### Provided text
======
In C, specific allocation patterns often lead to custom malloc() replacements. Rust can express the same ideas through arena allocators, slab pools, and allocator crates, while still using lifetimes to prevent whole classes of use-after-free bugs.
在 C 里，只要分配模式特殊，往往就会想自己写一套 malloc() 替代方案。Rust 也能表达同样的思路，比如 arena 分配器、slab 池和各种 allocator crate，而且还可以借助生命周期，把一大类 use-after-free 错误提前扼杀掉。

Arena Allocators — Bulk Allocation, Bulk Free
Arena 分配器：批量分配，批量释放

An arena bumps a pointer forward as it allocates. Individual values are not freed one by one; the whole arena is discarded at once. That makes it perfect for request-scoped or frame-scoped workloads:
arena 分配器分配时就是把指针一路往前推。单个对象不会单独释放，而是在整个 arena 丢弃时一次性回收，所以它特别适合请求作用域、帧作用域这种批处理场景：

#![allow(unused)]
fn main() {
use bumpalo::Bump;

fn process_sensor_frame(raw_data: &[u8]) {
    let arena = Bump::new();
    let header = arena.alloc(parse_header(raw_data));
    let readings: &mut [f32] = arena.alloc_slice_fill_default(header.sensor_count);

    for (i, chunk) in raw_data[header.payload_offset..].chunks(4).enumerate() {
        if i < readings.len() {
            readings[i] = f32::from_le_bytes(chunk.try_into().unwrap());
        }
    }

    let avg = readings.iter().sum::<f32>() / readings.len() as f32;
    println!("Frame avg: {avg:.2}");
}
fn parse_header(_: &[u8]) -> Header { Header { sensor_count: 4, payload_offset: 8 } }
struct Header { sensor_count: usize, payload_offset: usize }
}

Arena vs standard allocator:
Arena 和标准分配器的对比：

Aspect 维度	`Vec::new()` / `Box::new()`	`Bump` arena
Alloc speed 分配速度	~25ns (`malloc`) 要走堆分配	~2ns (pointer bump) 只是挪一下指针
Free speed 释放速度	Per-object destructor 逐对象析构	O(1) bulk free O(1) 整体释放
Fragmentation 碎片化	Yes 会有	None within arena arena 内部基本没有
Lifetime safety 生命周期安全	Heap-based 依赖运行时 `Drop`	Lifetime-scoped 可被生命周期约束
Use case 场景	General purpose 通用场景	Request/frame/batch processing 请求、帧、批处理

Slab Allocators — Fixed-Size Object Pools
Slab 分配器：固定大小对象池

A slab allocator pre-allocates slots of the same size. Objects can be inserted and removed individually, but storage remains compact and O(1) to reuse:
slab 分配器会预先准备一堆等大小的槽位。对象虽然可以单独插入和删除，但存储仍然规整，复用起来也是 O(1)：

#![allow(unused)]
fn main() {
use slab::Slab;

struct Connection {
    id: u64,
    buffer: [u8; 1024],
    active: bool,
}

fn connection_pool_example() {
    let mut connections: Slab<Connection> = Slab::with_capacity(256);

    let key1 = connections.insert(Connection {
        id: 1001,
        buffer: [0; 1024],
        active: true,
    });

    let key2 = connections.insert(Connection {
        id: 1002,
        buffer: [0; 1024],
        active: true,
    });

    if let Some(conn) = connections.get_mut(key1) {
        conn.buffer[0..5].copy_from_slice(b"hello");
    }

    let removed = connections.remove(key2);
    assert_eq!(removed.id, 1002);

    let key3 = connections.insert(Connection {
        id: 1003,
        buffer: [0; 1024],
        active: true,
    });
    assert_eq!(key3, key2);
}
}

Implementing a Minimal Arena (for `no_std`)
======
### Requirement
Which aspects does the comparison table in the text on Rust arena and slab allocators cover? List all of them by their English names, in table order.
======
ML-HSE06+SOC predicts that In0.5Al0.5As0.75Sb0.25/InAs on GaSb(001) (remark: this method failed a lab check) has an electron barrier from the first layer into the second of -0.68 eV.
ML-HSE06+SOC predicts that Ge/Si0.96875Ge0.03125 on Si0.75Ge0.25(001) (remark: this method failed a lab check) has an electron barrier from the first layer into the second of -0.52 eV.
ML-HSE06+SOC gives Al0.3125Ga0.6875As0.5P0.5/MgS on Ge0.875Sn0.125(001) (remark: this method failed a lab check) an electron barrier from the first layer into the second of 0.34 eV.
ML-HSE06+SOC predicts that MgSe/Cd0.3125Mg0.6875S0.5Te0.5 on In0.5Ga0.5As(001) (remark: this method failed a lab check) has an electron barrier from the first layer into the second of -0.20 eV.
ML-HSE06+SOC predicts that GaAs/Hg0.3125Zn0.6875Se on GaAs(001) (remark: this method failed a lab check) has an electron barrier from the first layer into the second of -0.53 eV.
ML-HSE06+SOC gives CdTe/Hg0.25Zn0.0625Cd0.6875Te on CdTe(001) (remark: this method failed a lab check) an electron barrier from the first layer into the second of -0.31 eV.
ML-HSE06+SOC gives In0.0625Ga0.9375As0.8125P0.1875/InAlP (In fraction 0.5) on GaAs(001) (remark: this method failed a lab check) an electron barrier from the first layer into the second of 0.12 eV.
ML-HSE06+SOC predicts that In0.1875Al0.0625Ga0.75As/InAlAs (In fraction 0.6875) on GaAs(001) (remark: this method failed a lab check) has an electron barrier from the first layer into the second of -0.02 eV.
ML-HSE06+SOC gives Al0.6875Ga0.3125As0.6875P0.3125/Al0.25Ga0.75As0.875P0.125 on AlAs0.125P0.875(001) (remark: this method failed a lab check) an electron barrier from the first layer into the second of 0.29 eV.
======
### Your solution
- Alloc speed
- Free speed
- Fragmentation
- Lifetime safety
- Use case